The Emperor’s New Clothes: Why Compulsory CBTs and Phishing Tests Keep Failing

What looks like assurance is often theatre. And that costs more than time — it also increases risk.

Over recent years I have irritated people immensely by insisting that most phishing training – and indeed most compulsory computer-based training (CBT) modules – are largely ineffective in reducing incidents, and are therefore a waste of time and resources.

Finally we have the information we need to challenge this, and find a better path that may actually reduce the frequency and impact of cyber incidents.

Compulsory training is often highlighted as good practice, but does it really have any substance?

The failure of compulsory training is a problem I know from personal experience.

When I rolled out a cyber CBT to 40,000 employees with just 8 questions to answer, one employee took 73 times to pass and one 86 times, such was their desire to comply whilst avoiding reading the material. The message was clear: you can force people to tick boxes, but you can’t force people to learn.

At another company, I asked a room of 100 employees who had just done training how many of them knew where to report a cyber incident. Nearly everyone raised their hand. But when I asked who was sure, all hands went down apart from two. Allowing for development and delivery costs, and assuming each employee spent half an hour on the CBT, each of those hands cost over $7,000.

Phishing testing performance had similar results, with failure rates depending largely on how hard the phish was. There was no real improvement over time, and the same proportion of people continued to click on similar retests.

There is of course a role for these on occasion. Onboarding of employees might be an example, when people are highly receptive and not distracted by day-to-day pressures. However it has been clear for some time that most time and money spent on these goes down a bottomless hole.

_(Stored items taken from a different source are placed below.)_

Calculated properties

[LDA] cation-first junction between AlGaAs₂ and underlying GaAs held at −1.2% strain (remark: positive if it keeps its carrier in the second material): valence band offset = 0.274 eV, conduction band offset = 0.352 eV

Simulation summary

Formula	Symmetry	System	Theory	Remark	M$_{tot}$ per cell [μB]	Largest local spin magnetic moment μ$_{spin}$ [μB]
β-platinum dioxide	Pnnm	substitutional Al on the Pt site, 1 in 8	PBEsol	doubtful	0.108	0.008
8H-silicon carbide	-	substitutional Mn on the Si site (site 2 of 4), 12.5% Mn	LDA (VWN)	doubtful: the moment doesn't fit the electron count, so bands are partly filled on this k-mesh	2.037	1.932
CsLuTe2	P63/mmc	Zr substituting for Lu, 1 in 8	PBEsol	-	1	0.472
La3InO6	Cmc21	Fe substituting for In, 1 in 4	vdW-DF-cx	-	5	3.842
delafossite AgInO2	R-3m	Cr substituting for Ag, 7.69% Cr	PBEsol	doubtful: the moment doesn't fit the electron count, so bands are partly filled on this k-mesh	4.75	3.209
chalcopyrite copper indium telluride	-	substitutional Co on the Cu site, 1 in 8	r2SCAN	doubtful: the moment doesn't fit the electron count, so bands are partly filled on this k-mesh	2.25	2.040
Ba2Ta2O7	Cmcm	neutral Ba vacancy (12-fold site), 44-atom cell	r2SCAN+rVV10	-	2	0.132
orthorhombic F$_{2}$NP	Cmc2$_{1}$	substitutional Ge on the P site, 1 in 8	rVV10	-	1	0.266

dissociation of adsorbed SiI2 into adsorbed SiI and I on Cu(111) by rev-vdW-DF2 (remark: not checked against measurements) => reaction energy (each species adsorbed separately) -0.47 eV
graphite (0001), one impact of a neutral 56 eV Ar atom, incident along the normal, on a line that passes 0.70 Å from C at the top and 0.72 Å from C at the top, slab at 0 K, at the moment of the greatest force on the projectile by DFT-r2SCAN (remark: not checked against measurements; one trajectory, not a mean) => potential energy (relative to the slab at rest and the projectile far away) 24.68 eV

On the other hand, when we visited other companies and learned from their ideas, we found our own creative and fun ways to engage people. At one point our awareness campaign had a 92% engagement rate, versus a 4% corporate average. That campaign cost less than $1 per person for the same result.

What I didn’t have, however, was clear empirical evidence. Now we do.

In a newly released peer-reviewed study, Ho et al. (UC San Diego, 2025) studied 19,500 employees and found this training to be largely futile. Their peer-reviewed research, Understanding the Efficacy of Phishing Training in Practice, showed that phishing click rates did not improve over time and varied only by phish difficulty. Many participants spent less than a minute on the training, and a third didn’t open it at all.

They are not the only researchers to reach this conclusion - Rozema & Davis (Purdue University, 2025) rapidly followed up, reaching very similar conclusions.

Some defenders of CBTs argue they serve a purpose — especially during onboarding, when staff are more receptive. Others point to regulatory obligations or legal defensibility: it’s easier to prove a policy was taught than a behaviour was learned. Even flawed training, they argue, is better than none.

But these arguments don’t hold up to scrutiny. If the goal is learning, not just liability shielding, the outcomes matter. And here the outcomes are dire: low retention, high cost, and little evidence of impact.

As organisations need to show compliance, they then improvise to counter employee tendencies to avoid training they know is largely futile. These attempts to drive compliance are generally designed for force, rather than facilitate, completion. Companies randomise quiz questions, move answer boxes around the screen, and lock the quiz until video content has been finished. They insert trick questions, monitor completion times, and punish people for finishing too quickly. Everyone knows it’s theatre, but no one wants to break the spell.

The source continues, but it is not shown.